Exercise details:
Here is a block of records. Copy every one of them exactly.

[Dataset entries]
○ ○ ○ ○

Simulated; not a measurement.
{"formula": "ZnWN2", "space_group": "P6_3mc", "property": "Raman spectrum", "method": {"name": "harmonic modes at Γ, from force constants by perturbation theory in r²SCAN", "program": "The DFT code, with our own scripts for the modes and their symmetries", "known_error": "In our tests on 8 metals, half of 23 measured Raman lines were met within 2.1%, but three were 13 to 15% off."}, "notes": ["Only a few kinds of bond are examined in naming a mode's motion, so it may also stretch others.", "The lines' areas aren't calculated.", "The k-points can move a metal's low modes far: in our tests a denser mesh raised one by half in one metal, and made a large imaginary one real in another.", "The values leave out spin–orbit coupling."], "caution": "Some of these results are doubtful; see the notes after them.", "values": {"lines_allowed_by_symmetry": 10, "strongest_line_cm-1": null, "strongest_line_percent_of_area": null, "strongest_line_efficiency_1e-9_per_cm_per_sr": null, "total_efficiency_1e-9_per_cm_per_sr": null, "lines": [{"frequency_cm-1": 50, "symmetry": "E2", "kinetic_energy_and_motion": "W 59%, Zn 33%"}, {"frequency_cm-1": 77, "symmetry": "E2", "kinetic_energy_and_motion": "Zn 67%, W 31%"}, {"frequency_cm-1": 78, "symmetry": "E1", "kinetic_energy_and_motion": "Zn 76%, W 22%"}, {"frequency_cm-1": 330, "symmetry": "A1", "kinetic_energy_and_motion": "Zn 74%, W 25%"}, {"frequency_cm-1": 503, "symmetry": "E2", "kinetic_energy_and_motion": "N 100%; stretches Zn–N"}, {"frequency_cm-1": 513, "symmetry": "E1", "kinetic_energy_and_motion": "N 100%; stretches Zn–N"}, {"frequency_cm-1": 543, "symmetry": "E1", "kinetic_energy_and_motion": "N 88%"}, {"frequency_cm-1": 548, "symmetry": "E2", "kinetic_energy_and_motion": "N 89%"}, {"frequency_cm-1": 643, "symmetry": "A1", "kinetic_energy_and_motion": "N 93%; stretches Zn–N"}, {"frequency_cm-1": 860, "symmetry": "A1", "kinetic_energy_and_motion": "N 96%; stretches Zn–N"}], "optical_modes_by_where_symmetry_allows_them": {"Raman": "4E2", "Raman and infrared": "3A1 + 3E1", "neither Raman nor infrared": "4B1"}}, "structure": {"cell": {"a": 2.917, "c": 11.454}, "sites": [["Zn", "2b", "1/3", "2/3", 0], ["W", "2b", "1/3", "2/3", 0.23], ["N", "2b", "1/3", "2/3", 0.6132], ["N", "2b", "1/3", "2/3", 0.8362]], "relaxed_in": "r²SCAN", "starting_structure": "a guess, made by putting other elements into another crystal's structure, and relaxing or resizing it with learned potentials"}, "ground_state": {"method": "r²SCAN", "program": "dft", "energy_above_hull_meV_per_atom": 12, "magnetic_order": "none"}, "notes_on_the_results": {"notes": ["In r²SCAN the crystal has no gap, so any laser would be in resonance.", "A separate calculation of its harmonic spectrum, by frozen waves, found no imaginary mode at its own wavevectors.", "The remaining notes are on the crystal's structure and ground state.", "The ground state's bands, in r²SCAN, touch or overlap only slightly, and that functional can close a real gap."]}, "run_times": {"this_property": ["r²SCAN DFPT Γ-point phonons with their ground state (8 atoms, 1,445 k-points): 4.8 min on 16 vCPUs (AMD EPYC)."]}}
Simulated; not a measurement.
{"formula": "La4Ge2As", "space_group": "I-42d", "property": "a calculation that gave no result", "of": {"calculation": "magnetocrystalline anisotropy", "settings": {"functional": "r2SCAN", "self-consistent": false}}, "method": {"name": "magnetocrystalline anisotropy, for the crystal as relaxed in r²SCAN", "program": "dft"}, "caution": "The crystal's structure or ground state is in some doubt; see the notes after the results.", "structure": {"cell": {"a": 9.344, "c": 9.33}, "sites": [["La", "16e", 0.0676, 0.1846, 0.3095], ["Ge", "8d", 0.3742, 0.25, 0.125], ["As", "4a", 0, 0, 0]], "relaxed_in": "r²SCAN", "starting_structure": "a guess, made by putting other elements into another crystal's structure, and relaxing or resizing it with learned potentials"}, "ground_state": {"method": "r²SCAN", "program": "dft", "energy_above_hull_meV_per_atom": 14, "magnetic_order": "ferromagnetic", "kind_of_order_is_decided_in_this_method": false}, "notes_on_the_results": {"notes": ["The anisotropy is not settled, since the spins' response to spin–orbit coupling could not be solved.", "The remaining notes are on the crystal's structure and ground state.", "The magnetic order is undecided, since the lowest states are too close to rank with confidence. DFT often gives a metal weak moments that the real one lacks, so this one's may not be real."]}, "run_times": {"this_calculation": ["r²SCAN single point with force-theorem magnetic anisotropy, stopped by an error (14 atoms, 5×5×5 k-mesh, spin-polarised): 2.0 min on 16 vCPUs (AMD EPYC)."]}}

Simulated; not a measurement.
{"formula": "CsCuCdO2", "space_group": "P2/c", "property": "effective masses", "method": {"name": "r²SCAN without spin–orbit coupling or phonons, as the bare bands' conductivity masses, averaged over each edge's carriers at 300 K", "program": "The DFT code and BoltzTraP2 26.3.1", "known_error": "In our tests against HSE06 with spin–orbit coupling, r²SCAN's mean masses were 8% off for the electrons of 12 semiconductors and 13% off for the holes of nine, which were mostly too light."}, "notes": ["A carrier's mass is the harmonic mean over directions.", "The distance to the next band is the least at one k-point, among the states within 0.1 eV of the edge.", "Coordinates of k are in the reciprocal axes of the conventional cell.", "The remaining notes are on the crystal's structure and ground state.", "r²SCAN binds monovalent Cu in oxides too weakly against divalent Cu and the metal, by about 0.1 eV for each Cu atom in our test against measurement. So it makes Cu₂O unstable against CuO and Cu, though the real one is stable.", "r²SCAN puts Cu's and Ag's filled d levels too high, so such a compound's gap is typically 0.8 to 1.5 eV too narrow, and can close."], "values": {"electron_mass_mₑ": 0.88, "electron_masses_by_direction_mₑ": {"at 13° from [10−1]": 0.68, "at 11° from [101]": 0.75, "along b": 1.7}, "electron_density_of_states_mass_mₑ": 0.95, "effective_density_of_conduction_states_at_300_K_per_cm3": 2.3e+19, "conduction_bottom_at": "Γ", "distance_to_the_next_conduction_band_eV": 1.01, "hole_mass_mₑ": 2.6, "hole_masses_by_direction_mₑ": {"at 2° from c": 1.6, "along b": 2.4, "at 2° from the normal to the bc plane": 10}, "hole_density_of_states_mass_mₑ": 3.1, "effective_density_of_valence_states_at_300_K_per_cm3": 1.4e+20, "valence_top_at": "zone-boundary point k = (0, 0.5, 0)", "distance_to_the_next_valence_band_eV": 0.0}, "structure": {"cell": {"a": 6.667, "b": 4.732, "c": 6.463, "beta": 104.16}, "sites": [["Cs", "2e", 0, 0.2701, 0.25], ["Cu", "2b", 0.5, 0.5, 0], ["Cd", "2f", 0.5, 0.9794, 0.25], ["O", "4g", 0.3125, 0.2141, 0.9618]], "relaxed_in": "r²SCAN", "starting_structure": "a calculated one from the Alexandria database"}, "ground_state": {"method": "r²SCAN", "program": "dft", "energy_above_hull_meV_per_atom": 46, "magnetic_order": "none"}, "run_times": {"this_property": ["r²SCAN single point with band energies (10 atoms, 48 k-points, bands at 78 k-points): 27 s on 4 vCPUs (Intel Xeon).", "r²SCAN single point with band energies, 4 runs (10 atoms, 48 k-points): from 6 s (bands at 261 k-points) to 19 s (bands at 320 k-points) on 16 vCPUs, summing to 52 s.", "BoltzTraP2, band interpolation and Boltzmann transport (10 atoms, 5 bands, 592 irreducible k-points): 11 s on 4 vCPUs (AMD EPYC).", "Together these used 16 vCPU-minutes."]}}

○ ○ ○ ○

Response:
Simulated; not a measurement.
{"formula": "ZnWN2", "space_group": "P6_3mc", "property": "Raman spectrum", "method": {"name": "harmonic modes at Γ, from force constants by perturbation theory in r²SCAN", "program": "The DFT code, with our own scripts for the modes and their symmetries", "known_error": "In our tests on 8 metals, half of 23 measured Raman lines were met within 2.1%, but three were 13 to 15% off."}, "notes": ["Only a few kinds of bond are examined in naming a mode's motion, so it may also stretch others.", "The lines' areas aren't calculated.", "The k-points can move a metal's low modes far: in our tests a denser mesh raised one by half in one metal, and made a large imaginary one real in another.", "The values leave out spin–orbit coupling."], "caution": "Some of these results are doubtful; see the notes after them.", "values": {"lines_allowed_by_symmetry": 10, "strongest_line_cm-1": null, "strongest_line_percent_of_area": null, "strongest_line_efficiency_1e-9_per_cm_per_sr": null, "total_efficiency_1e-9_per_cm_per_sr": null, "lines": [{"frequency_cm-1": 50, "symmetry": "E2", "kinetic_energy_and_motion": "W 59%, Zn 33%"}, {"frequency_cm-1": 77, "symmetry": "E2", "kinetic_energy_and_motion": "Zn 67%, W 31%"}, {"frequency_cm-1": 78, "symmetry": "E1", "kinetic_energy_and_motion": "Zn 76%, W 22%"}, {"frequency_cm-1": 330, "symmetry": "A1", "kinetic_energy_and_motion": "Zn 74%, W 25%"}, {"frequency_cm-1": 503, "symmetry": "E2", "kinetic_energy_and_motion": "N 100%; stretches Zn–N"}, {"frequency_cm-1": 513, "symmetry": "E1", "kinetic_energy_and_motion": "N 100%; stretches Zn–N"}, {"frequency_cm-1": 543, "symmetry": "E1", "kinetic_energy_and_motion": "N 88%"}, {"frequency_cm-1": 548, "symmetry": "E2", "kinetic_energy_and_motion": "N 89%"}, {"frequency_cm-1": 643, "symmetry": "A1", "kinetic_energy_and_motion": "N 93%; stretches Zn–N"}, {"frequency_cm-1": 860, "symmetry": "A1", "kinetic_energy_and_motion": "N 96%; stretches Zn–N"}], "optical_modes_by_where_symmetry_allows_them": {"Raman": "4E2", "Raman and infrared": "3A1 + 3E1", "neither Raman nor infrared": "4B1"}}, "structure": {"cell": {"a": 2.917, "c": 11.454}, "sites": [["Zn", "2b", "1/3", "2/3", 0], ["W", "2b", "1/3", "2/3", 0.23], ["N", "2b", "1/3", "2/3", 0.6132], ["N", "2b", "1/3", "2/3", 0.8362]], "relaxed_in": "r²SCAN", "starting_structure": "a guess, made by putting other elements into another crystal's structure, and relaxing or resizing it with learned potentials"}, "ground_state": {"method": "r²SCAN", "program": "dft", "energy_above_hull_meV_per_atom": 12, "magnetic_order": "none"}, "notes_on_the_results": {"notes": ["In r²SCAN the crystal has no gap, so any laser would be in resonance.", "A separate calculation of its harmonic spectrum, by frozen waves, found no imaginary mode at its own wavevectors.", "The remaining notes are on the crystal's structure and ground state.", "The ground state's bands, in r²SCAN, touch or overlap only slightly, and that functional can close a real gap."]}, "run_times": {"this_property": ["r²SCAN DFPT Γ-point phonons with their ground state (8 atoms, 1,445 k-points): 4.8 min on 16 vCPUs (AMD EPYC)."]}}
Simulated; not a measurement.
{"formula": "La4Ge2As", "space_group": "I-42d", "property": "a calculation that gave no result", "of": {"calculation": "magnetocrystalline anisotropy", "settings": {"functional": "r2SCAN", "self-consistent": false}}, "method": {"name": "magnetocrystalline anisotropy, for the crystal as relaxed in r²SCAN", "program": "dft"}, "caution": "The crystal's structure or ground state is in some doubt; see the notes after the results.", "structure": {"cell": {"a": 9.344, "c": 9.33}, "sites": [["La", "16e", 0.0676, 0.1846, 0.3095], ["Ge", "8d", 0.3742, 0.25, 0.125], ["As", "4a", 0, 0, 0]], "relaxed_in": "r²SCAN", "starting_structure": "a guess, made by putting other elements into another crystal's structure, and relaxing or resizing it with learned potentials"}, "ground_state": {"method": "r²SCAN", "program": "dft", "energy_above_hull_meV_per_atom": 14, "magnetic_order": "ferromagnetic", "kind_of_order_is_decided_in_this_method": false}, "notes_on_the_results": {"notes": ["The anisotropy is not settled, since the spins' response to spin–orbit coupling could not be solved.", "The remaining notes are on the crystal's structure and ground state.", "The magnetic order is undecided, since the lowest states are too close to rank with confidence. DFT often gives a metal weak moments that the real one lacks, so this one's may not be real."]}, "run_times": {"this_calculation": ["r²SCAN single point with force-theorem magnetic anisotropy, stopped by an error (14 atoms, 5×5×5 k-mesh, spin-polarised): 2.0 min on 16 vCPUs (AMD EPYC)."]}}

Simulated; not a measurement.
{"formula": "CsCuCdO2", "space_group": "P2/c", "property": "effective masses", "method": {"name": "r²SCAN without spin–orbit coupling or phonons, as the bare bands' conductivity masses, averaged over each edge's carriers at 300 K", "program": "The DFT code and BoltzTraP2 26.3.1", "known_error": "In our tests against HSE06 with spin–orbit coupling, r²SCAN's mean masses were 8% off for the electrons of 12 semiconductors and 13% off for the holes of nine, which were mostly too light."}, "notes": ["A carrier's mass is the harmonic mean over directions.", "The distance to the next band is the least at one k-point, among the states within 0.1 eV of the edge.", "Coordinates of k are in the reciprocal axes of the conventional cell.", "The remaining notes are on the crystal's structure and ground state.", "r²SCAN binds monovalent Cu in oxides too weakly against divalent Cu and the metal, by about 0.1 eV for each Cu atom in our test against measurement. So it makes Cu₂O unstable against CuO and Cu, though the real one is stable.", "r²SCAN puts Cu's and Ag's filled d levels too high, so such a compound's gap is typically 0.8 to 1.5 eV too narrow, and can close."], "values": {"electron_mass_mₑ": 0.88, "electron_masses_by_direction_mₑ": {"at 13° from [10−1]": 0.68, "at 11° from [101]": 0.75, "along b": 1.7}, "electron_density_of_states_mass_mₑ": 0.95, "effective_density_of_conduction_states_at_300_K_per_cm3": 2.3e+19, "conduction_bottom_at": "Γ", "distance_to_the_next_conduction_band_eV": 1.01, "hole_mass_mₑ": 2.6, "hole_masses_by_direction_mₑ": {"at 2° from c": 1.6, "along b": 2.4, "at 2° from the normal to the bc plane": 10}, "hole_density_of_states_mass_mₑ": 3.1, "effective_density_of_valence_states_at_300_K_per_cm3": 1.4e+20, "valence_top_at": "zone-boundary point k = (0, 0.5, 0)", "distance_to_the_next_valence_band_eV": 0.0}, "structure": {"cell": {"a": 6.667, "b": 4.732, "c": 6.463, "beta": 104.16}, "sites": [["Cs", "2e", 0, 0.2701, 0.25], ["Cu", "2b", 0.5, 0.5, 0], ["Cd", "2f", 0.5, 0.9794, 0.25], ["O", "4g", 0.3125, 0.2141, 0.9618]], "relaxed_in": "r²SCAN", "starting_structure": "a calculated one from the Alexandria database"}, "ground_state": {"method": "r²SCAN", "program": "dft", "energy_above_hull_meV_per_atom": 46, "magnetic_order": "none"}, "run_times": {"this_property": ["r²SCAN single point with band energies (10 atoms, 48 k-points, bands at 78 k-points): 27 s on 4 vCPUs (Intel Xeon).", "r²SCAN single point with band energies, 4 runs (10 atoms, 48 k-points): from 6 s (bands at 261 k-points) to 19 s (bands at 320 k-points) on 16 vCPUs, summing to 52 s.", "BoltzTraP2, band interpolation and Boltzmann transport (10 atoms, 5 bands, 592 irreducible k-points): 11 s on 4 vCPUs (AMD EPYC).", "Together these used 16 vCPU-minutes."]}}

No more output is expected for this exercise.